Rep. Tim Burchett, R-Tenn., earlier this week urged lawmakers to take UFOs more seriously and said aliens have technology that could "turn us into charcoal briquette."
"They [extraterrestrial craft] can travel light years or at the speeds that we've seen defy physics as we know it," Burchett, who sits on the House Oversight Committee overseeing UFO hearings, said during an appearance on the "Event Horizon" podcast earlier this week.
"They can fly underwater and don't show a heat trail.
"We are out of our league," the congressman added. "We couldn't fight them off what we wanted to. That's why I don't think they're a threat to us, or they would already have been."
Burchett said Americans have been dealing [with government cover-ups] "since 1947, probably since about 1897 in what was the Aurora, Texas, 'UFO crash,'" and explained that if aliens have this technology, then "they could turn us into a charcoal briquette."

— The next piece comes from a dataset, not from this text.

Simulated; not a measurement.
{"material": "Ni₅Ga₃ on ZnSe(110)", "family": "metallic compounds on III–V and II–VI semiconductors", "design": {"semiconductor": "ZnSe", "face": "(110)", "contact": "Ni5Ga3"}, "name": "Ni₅Ga₃ on ZnSe(110)", "semiconductor": "ZnSe", "semiconductor_face": "(110)", "contact": "Ni5Ga3", "contact_structure": "relaxed from COD 1523251", "contact_space_group": "Cmmm", "spin": "none, so any magnetic order is left out", "terminating_element": null, "segregated_element": null, "method": "Periodic cells of alternating semiconductor and contact, each with two interfaces and its own orientation of the contact, which takes the strain. The learned potential PET-MAD chose each cell's endings and arrangement. Our DFT code then relaxed all but the semiconductor's middle in r²SCAN (PAW, 480 eV). A barrier joins r²SCAN's Fermi level to the bulk's HSE06 band edges through the electrostatic potential in that middle, with spin–orbit coupling in the valence edge. It and the interface energy are means of the cell's two interfaces. The interface energy is against the bulk semiconductor and the strained contact, whose strain energy is the learned potential's, at the chemical potentials given, which are in the middle of any range that is left free, and against the pure element for any added atoms. That with no reservoir has each cell at the potentials that favour it least, of those that the two crystals allow. A relaxation has settled once its forces are under 0.12 eV/Å and the next step promises under 0.03 eV, or once they are under 0.35 eV/Å and two steps have gained under 0.03 eV.", "check_against_measurements": {"summary": "This method failed its comparison with measurements on such contacts. Against 47 published barriers of cleanly laid contacts on III–V crystals, nearly all pure metals and two on an antimony-covered face, it was 0.30 eV off (root mean square), and 0.19 eV too low on average. The difference between two contacts on one crystal was 0.22 eV off, which is worse than the 0.17 eV of predicting none, though the difference between two semiconductors under one metal did beat that. These compounds, the ordered alloys and interface energies are unchecked. So these values are this method's, and aren't known to be a real contact's.", "properties": {}}, "notes": ["every interface is clean and at 0 K; the search lets the outer 3 to 4 Å of each crystal mix, which for a reactive metal can take up most or all of the contact, as that may be only 11 Å thick", "the search is short and can miss the lowest arrangement, and the barriers have no image lowering or band bending", "the k-mesh is shifted to leave out the zone's centre, so states at a band's very edge aren't sampled; a negative barrier means that the Fermi level lies in the band, and its size is rough", "VASP supplied the band edges' small steps from the k-mesh to the true extrema, and the spin–orbit shift", "the comparison with measurements above has no II–VI crystal; in a separate one, electron barriers on ZnS, ZnTe and CdTe were nearly 0.4 eV too low"], "caution": "Some of these results are doubtful; see the notes after them.", "electron_barrier_eV": 0.94, "hole_barrier_eV": 1.35, "hse06_band_gap_eV": 2.29, "interface_energy_J_per_m2": 1.28, "interface_energy_with_no_reservoir_J_per_m2": 1.73, "values_are": "means over the cells", "cells_without_a_result": 0, "barrier_standard_error_eV": 0.13, "barrier_standard_error_is": "from these cells' scatter", "chemical_potentials_against_the_elements_eV": {"Zn": -0.85, "Se": -0.85, "Ni": -0.29, "Ga": -0.48}, "cells": [{"contact_face": "(021)", "contact_strains_percent": [3.8, -6.4], 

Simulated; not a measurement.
{"material": "amorphous SiO₂/largely crystalline HfO₂ with an oxide layer of 75% B and 25% Sn", "family": "dipole layers between amorphous silica and largely crystalline hafnia", "design": {"dopant": "Sn", "codopant": "B", "share": 75}, "added_cations_1e14_per_cm2": {"B": 5.44, "Sn": 1.81}, "method": "Learned potentials made this structure. NEP89 quenched the two films, and PET-MAD relaxed them, and then, with every mass set to 25 u, melted the middle of the stack at 5000 K, held it at 3200 K for 4.5 ps, cooled it to 1400 K in 9 ps and then to 100 K, and relaxed it. r²SCAN at 500 eV (PAW, Γ point, dipole correction) then relaxed it for up to 12 steps, towards 0.12 eV/Å. Atoms tagged 0 stayed where the potentials put them, and those tagged 2 moved as one body. The undoped stacks' and crystalline oxides' values were calculated beforehand in the DFT code, with the same PAW files. A threshold shift is the vacuum step of a blank, which is the same stack with a layer of HfO₂, less this stack's.", "check_against_measurements": "This method missed its check: for six elements, differences between mean shifts were 0.32 V off, where 0.25 was allowed and predicting no change gives 0.44. That supports a large change's direction, and not its size. The other quantities are unchecked. No measured shift was compared for B. No measured shift was compared for Sn.", "limits": "There is no silicon channel, gate metal or fixed charge, and the layer was put at the interface by hand. The potentials have no explicit long-range electrostatics. PET-MAD's energies favour large dipoles more than r²SCAN's do, so it probably exaggerates differences between layers. The slab's free faces can set its gap. The melt's height is fixed by an assumed volume for each oxide, which the added thickness mostly repeats.", "note": "This is one small glass. Its step scatters from glass to glass by 0.6 to 1.2 V, depending on the layer, so only the mean of many is a prediction. A state's shares are as the DFT code divides it among the atoms, and another division would give other shares.", "zero_of_the_shifts": "The blank only adds HfO₂ to HfO₂, which should shift nothing, yet its vacuum step lies 0.26 ± 0.05 V from that of the stack with no layer, for an unknown cause. So the zero of these shifts is unsure by about that much, and those from the blank were mostly more negative than the measured ones. This layer's mean shift is negative from the blank and positive from the stack with no layer, so the calculation doesn't show which way it moves a threshold.", "threshold_shift_of_all_cells_V": {"mean": -0.013, "standard_error": 0.08, "cells": 111, "mean_from_the_stack_with_no_layer": 0.24}, "r2SCAN": {"vacuum_step_hafnia_less_silica_eV": -0.843, "slab_gap_eV": 3.434, "highest_filled_state_shares": {"Si": 0.0, "O": 0.94, "Hf": 0.06, "B": 0.0, "Sn": 0.0}, "lowest_empty_state_shares": {"Si": 0.03, "O": 0.54, "Hf": 0.07, "B": 0.03, "Sn": 0.34}, "threshold_shift_V": -0.317, "largest_force_left_eV_per_angstrom": 0.154, "dopants": {"B": {"effective_coordination_number": 2.98, "oxygen_bond_angstrom": 1.371, "share_of_its_oxygens_on_Si": 0.47, "share_of_its_oxygens_on_Hf": 0.35}, "Sn": {"effective_coordination_number": 3.54, "oxygen_bond_angstrom": 2.084, "share_of_its_oxygens_on_Si": 0.14, "share_of_its_oxygens_on_Hf": 0.57}}, "Si_O_Si_bridges": 40, "oxygens_on_one_Si": 16, "O_O_bonds": 1}, "structure_from_the_learned_potentials": {"cell_angstrom": [10.5, 10.5, 29.0], "elements": "Si Si O O Si O Si O Si Si O O O O O O Si O O Si O O Si O O O O O Si O O O O Si O O Si Si O O Si O Si Si O O Si Si O O O O O O Si O O O O O O O Si O O Si O Si Si O O Si O O O O O O Hf O Hf O O O Hf O O O O O O O Hf O O Hf O O O Hf O Hf Hf Hf Hf O Hf O Hf Hf O Hf O O O O O Hf O O Hf Hf O O Hf Hf O O O O O O O O O Hf Hf O O O Hf O Hf Hf O O O O O B B O B O B B O O Sn O B Sn O O O", "tags": "010100001110000111011110010011111110011000011100010101100011100111101110222111122111211111221222111121221221211221212112212121111211122211211112111111111111111111111", "positions_angstrom": [[4.026, 0.804, 6.095], [8.756, 4.072, 13.179], [7.85, 9.579, 5.249], [7.814, 6.24, 10.193], [6.425, 9.243, 6.006], [7.815, 1.216, 8.463], [9.622, 6.257, 5.924], [5.628, 2.714, 8.742], [4.523, 0.918, 15.984], [0.362, 4.103, 11.129], [1.72, 8.075, 11.314], [0.784, 2.546, 5.404], [5.471, 4.987, 5.455], [0.204, 5.222, 5.224], [9.85, 6.064, 7.543], [7.927, 7.207, 15.566], [7.202, 2.543, 9.141], [1.965, 9.549, 9.038], [6.724, 6.075, 7.516], [7.102, 5.422, 8.96], [10.469, 4.237, 9.572], [1.401, 6.394, 9.165], [1.72, 6.435, 14.682], [9.876, 7.841, 5.577], [8.093, 5.905, 5.414], [3.859, 10.2, 18.9], [2.8, 4.302, 5.343], [1.184, 4.244, 7.416], [7.423, 6.531, 11.783], [7.376, 2.417, 10.731], [0.555, 9.622, 9.509], [9.566, 3.595, 11.89], [7.646, 2.873, 13.303], [4.686, 3.987, 9.009], [5.648, 5.131, 9.616], [3.598, 0.368, 7.628], [8.024, 10.09, 8.372], [1.811, 6.582, 10.738], [7.62, 8.117, 12.043], [4.524, 2.376, 5.939], [1.084, 0.961, 5.707], [5.212, 10.276, 5.622], [9.383, 9.387, 5.819], [8.357, 9.443, 11.483], [8.259, 5.579, 12.831], [3.55, 3.888, 10.15], [1.238, 4.073, 5.805], [2.177, 0.593, 8.417], [4.113, 4.438, 7.596], [3.35, 1.631, 12.493], [6.049, 7.687, 5.608], [3.412, 10.254, 15.924], [2.629, 0.649, 5.226], [8.124, 9.546, 9.881], [7.185, 1.758, 12.187], [6.734, 9.429, 7.609], [9.28, 9.691, 7.424], [1.032, 0.646, 7.295], [7.84, 3.98, 8.677], [3.316, 6.088, 11.033], [1.453, 0.246, 11.748], [10.432, 10.447, 5.126], [4.257, 4.004, 6.038], [7.942, 0.321, 12.235], [5.521, 5.1, 14.238], [0.835, 9.403, 11.126], [9.906, 9.193, 11.802], [0.467, 5.274, 8.437], [2.224, 1.61, 11.337], [1.315, 6.364, 16.267], [1.438, 2.99, 11.552], [6.55, 6.152, 5.922], [5.406, 9.851, 23.062], [7.871, 8.432, 21.72], [2.856, 9.974, 23.176], [2.388, 1.553, 9.692], [7.878, 9.59, 15.57], [0.072, 1.252, 21.142], [2.286, 3.1, 17.691], [10.379, 10.002, 23.219], [9.707, 1.428, 22.866], [9.721, 3.99, 14.502], [0.122, 8.367, 21.213], [1.445, 2.559, 19.449], [9.474, 4.765, 22.733], [1.022, 6.82, 19.455], [8.793, 8.39, 17.641], [6.375, 6.726, 19.57], [1.241, 1.118, 17.345], [0.149, 4.803, 21.058], [2.967, 6.632, 23.103], [7.896, 4.58, 21.549], [5.11, 1.376, 18.955], [0.471, 3.091, 23.012], [8.34, 6.457, 23.194], [6.627, 10.036, 21.493], [5.862, 0.604, 16.905], [1.069, 4.664, 18.192], [4.237, 3.137, 19.333], [9.889, 5.071, 19.119], [5.435, 1.376, 21.257], [2.349, 6.331, 18.006], [4.11, 8.314, 22.614], [1.8, 3.087, 21.487], [2.376, 9.821, 17.559], [2.623, 8.341, 21.2], [1.512, 10.038, 21.569], [0.686, 8.64, 17.293], [4.162, 1.128, 22.867], [10.356, 1.226, 18.97], [5.753, 5.906, 17.087], [9.533, 8.107, 22.771], [0.28, 6.517, 23.075], [5.245, 8.474, 20.988], [2.701, 4.879, 21.259], [6.379, 10.16, 19.43], [5.688, 1.818, 23.874], [5.086, 4.966, 18.991], [3.259, 6.873, 14.558], [8.558, 3.037, 23.575], [6.836, 6.406, 21.676], [7.532, 6.713, 17.861], [7.946, 0.947, 22.145], [9.178, 3.081, 19.079], [4.23, 5.015, 22.768], [4.935, 8.345, 18.972], [9.386, 5.89, 17.24], [1.158, 10.015, 19.448], [8.924, 6.78, 19.645], [3.387, 3.092, 22.937], [9.038, 10.204, 19.356], [5.369, 4.934, 21.094], [7.384, 4.542, 18.627], [5.459, 6.844, 23.05], [2.64, 1.223, 21.345], [1.594, 6.542, 21.505], [7.627, 10.173, 17.588], [3.399, 8.036, 17.502], [5.919, 4.37, 23.554], [3.498, 4.762, 17.486], [9.968, 7.445, 16.055], [3.871, 6.513, 19.403], [10.141, 8.48, 19.161], [6.748, 2.885, 22.635], [1.44, 4.886, 14.223], [5.888, 6.219, 12.151], [0.835, 5.587, 11.581], [0.49, 7.436, 14.289], [9.151, 1.062, 17.196], [7.805, 3.244, 18.809], [0.571, 4.052, 14.87], [4.688, 1.555, 14.512], [5.282, 5.251, 12.917], [5.63, 1.442, 12.353], [7.245, 8.414, 15.298], [4.541, 1.555, 13.142], [4.406, 4.401, 12.288], [0.991, 3.192, 15.86], [5.068, 6.642, 15.359], [3.916, 1.972, 17.103], [3.766, 4.811, 11.163], [10.438, 1.2, 15.557], [6.968, 2.198, 18.807], [5.944, 8.324, 14.849], [6.346, 8.418, 17.58]]}, "structure_after_r2SCAN": {"cell_angstrom": [10.5, 10.5, 29.0], "elements": "Si Si O O Si O Si O Si Si O O O O O O Si O O Si O O Si O O O O O Si O O O O Si O O Si Si O O Si O Si Si O O Si Si O O O O O O Si O O O O O O O Si O O Si O Si Si O O Si O O O O O O Hf O Hf O O O Hf O O O O O O O Hf O O Hf O O O Hf O Hf Hf Hf Hf O Hf O Hf Hf O Hf O O O O O Hf O O Hf Hf O O Hf Hf O O O O O O O O O Hf Hf O O O Hf O Hf Hf O O O O O B B O B O B B O O Sn O B Sn O O O", "tags": "010100001110000111011110010011111110011000011100010101100011100111101110222111122111211111221222111121221221211221212112212121111211122211211112111111111111111111111", "positions_angstrom": [[4.026, 0.804, 6.095], [8.472, 4.105, 13.1], [7.85, 9.579, 5.249], [7.683, 6.336, 10.192], [6.425, 9.243, 6.006], [7.815, 1.216, 8.463], [9.622, 6.257, 5.924], [5.628, 2.714, 8.742], [3.78, 1.39, 16.013], [0.181, 4.116, 11.114], [1.675, 8.041, 11.35], [0.784, 2.546, 5.404], [5.471, 4.987, 5.455], [0.204, 5.222, 5.224], [9.85, 6.064, 7.543], [7.17, 7.739, 15.493], [7.166, 2.508, 9.197], [2.023, 9.557, 9.062], [6.724, 6.075, 7.516], [7.043, 5.436, 8.983], [10.399, 4.238, 9.537], [1.408, 6.361, 9.195], [1.002, 6.917, 14.695], [9.876, 7.841, 5.577], [8.093, 5.905, 5.414], [3.018, 10.726, 18.936], [2.8, 4.302, 5.343], [1.184, 4.244, 7.416], [7.234, 6.648, 11.757], [7.114, 2.278, 10.786], [0.609, 9.613, 9.509], [9.34, 3.659, 11.837], [7.435, 2.873, 13.294], [4.662, 3.97, 9.013], [5.577, 5.156, 9.605], [3.598, 0.368, 7.628], [8.024, 10.09, 8.372], [1.718, 6.537, 10.793], [7.622, 8.178, 12.068], [4.524, 2.376, 5.939], [1.084, 0.961, 5.707], [5.212, 10.276, 5.622], [9.383, 9.387, 5.819], [8.354, 9.485, 11.485], [7.924, 5.582, 12.789], [3.534, 3.85, 10.16], [1.238, 4.073, 5.805], [2.177, 0.593, 8.417], [4.113, 4.438, 7.596], [3.385, 1.863, 12.245], [6.049, 7.687, 5.608], [2.583, 10.809, 15.967], [2.629, 0.649, 5.226], [8.101, 9.564, 9.885], [7.005, 1.666, 12.272], [6.734, 9.429, 7.609], [9.28, 9.691, 7.424], [1.032, 0.646, 7.295], [7.803, 3.98, 8.83], [3.164, 5.966, 11.188], [1.549, 0.236, 11.73], [10.432, 10.447, 5.126], [4.257, 4.004, 6.038], [7.914, 0.326, 12.275], [4.868, 5.621, 14.229], [0.862, 9.414, 11.13], [9.912, 9.288, 11.762], [0.467, 5.274, 8.437], [2.138, 1.676, 11.272], [0.561, 6.847, 16.266], [1.22, 2.968, 11.54], [6.55, 6.152, 5.922], [4.48, 10.344, 23.097], [6.946, 8.925, 21.754], [1.93, 10.468, 23.21], [2.273, 1.624, 9.633], [7.085, 10.125, 15.57], [-0.865, 1.74, 21.17], [1.604, 3.591, 17.84], [9.453, 10.496, 23.253], [8.782, 1.921, 22.9], [9.34, 4.104, 14.482], [-0.807, 8.836, 21.235], [0.53, 3.104, 19.522], [8.549, 5.259, 22.767], [0.181, 7.3, 19.456], [8.008, 8.862, 17.6], [5.542, 7.225, 19.58], [0.482, 1.637, 17.463], [-0.77, 5.317, 21.088], [2.041, 7.126, 23.138], [6.97, 5.073, 21.583], [4.298, 1.855, 18.979], [-0.455, 3.584, 23.047], [7.415, 6.951, 23.228], [5.701, 10.53, 21.527], [5.068, 1.05, 16.988], [0.321, 5.154, 18.19], [3.311, 3.61, 19.327], [9.134, 5.579, 19.093], [4.51, 1.869, 21.291], [1.562, 6.843, 18.026], [3.185, 8.808, 22.648], [0.875, 3.58, 21.521], [1.558, 10.321, 17.602], [1.698, 8.835, 21.234], [0.586, 10.531, 21.604], [-0.107, 9.123, 17.296], [3.237, 1.621, 22.901], [9.512, 1.752, 18.997], [4.949, 6.444, 17.046], [8.607, 8.6, 22.805], [-0.645, 7.011, 23.109], [4.335, 8.958, 21.021], [1.775, 5.373, 21.293], [5.527, 10.64, 19.467], [4.762, 2.312, 23.909], [4.259, 5.46, 19.001], [2.52, 7.428, 14.57], [7.632, 3.531, 23.609], [5.911, 6.9, 21.71], [6.721, 7.202, 17.858], [7.02, 1.441, 22.179], [8.326, 3.634, 19.055], [3.304, 5.508, 22.802], [4.131, 8.853, 18.989], [8.592, 6.364, 17.213], [0.293, 10.504, 19.488], [8.1, 7.262, 19.601], [2.461, 3.585, 22.972], [8.192, 10.692, 19.32], [4.456, 5.418, 21.114], [6.471, 5.044, 18.612], [4.533, 7.337, 23.085], [1.715, 1.717, 21.38], [0.668, 7.035, 21.54], [6.854, 10.656, 17.572], [2.603, 8.565, 17.548], [4.993, 4.864, 23.589], [2.735, 5.29, 17.514], [9.197, 7.911, 16.039], [3.061, 7.016, 19.418], [9.305, 8.974, 19.159], [5.822, 3.378, 22.669], [0.882, 5.35, 14.254], [5.678, 6.533, 12.151], [0.631, 5.606, 11.567], [-0.256, 7.851, 14.263], [8.388, 1.596, 17.191], [6.949, 3.776, 18.834], [0.149, 4.4, 14.892], [4.143, 1.872, 14.521], [5.049, 5.562, 12.901], [5.549, 1.205, 12.723], [6.484, 8.945, 15.248], [4.346, 1.654, 13.181], [4.596, 4.434, 12.218], [0.588, 3.601, 15.895], [4.338, 7.162, 15.294], [3.216, 2.519, 17.072], [3.764, 4.744, 11.193], [9.771, 1.714, 15.619], [6.129, 2.716, 18.903], [5.185, 8.852, 14.79], [5.564, 8.92, 17.602]]}, "run_times": ["melt and quench of 2 cells with the learned potential PET-MAD, 64 runs (165 atoms): 3,891 to 7,274 s each on 4 vCPUs (AMD EPYC).", "r²SCAN relaxation, 127 runs (165 atoms): 132 to 909 s each on 16 vCPUs (AMD EPYC, Intel Xeon).", "HSE06 single point, 4 runs (165 atoms): 714 to 772 s each on 16 vCPUs (Intel Xeon)."]}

Burchett told the Washington Examiner on Wednesday that the committee plans to hold a hearing on UFOs but would not divulge any information on dates and witnesses, adding that when the witness list is published, "you'll see the naysayers try to discredit them as they've done with me."
He also said he believes claims by a whistleblower former intelligence official that the government has possession of "intact and partially intact" alien vehicles.
David Charles Grusch, a 36-year-old decorated former combat officer in Afghanistan who led analysis of unexplained anomalous phenomena (UAP) within a Department of Defense agency, told The Debrief recently that government officials retaliated against him when he turned over classified information about the vehicles to Congress.
During the podcast, Burchett also called on the federal government to "just turn loose the reports, quit with the redacted reports that look like Swiss cheese with everything whited out or blacked out, and just give us all the information and let the American public decide."
"We can handle it. Stop with the arrogance. Stop with the corruption," he added. "Let's get it all out there."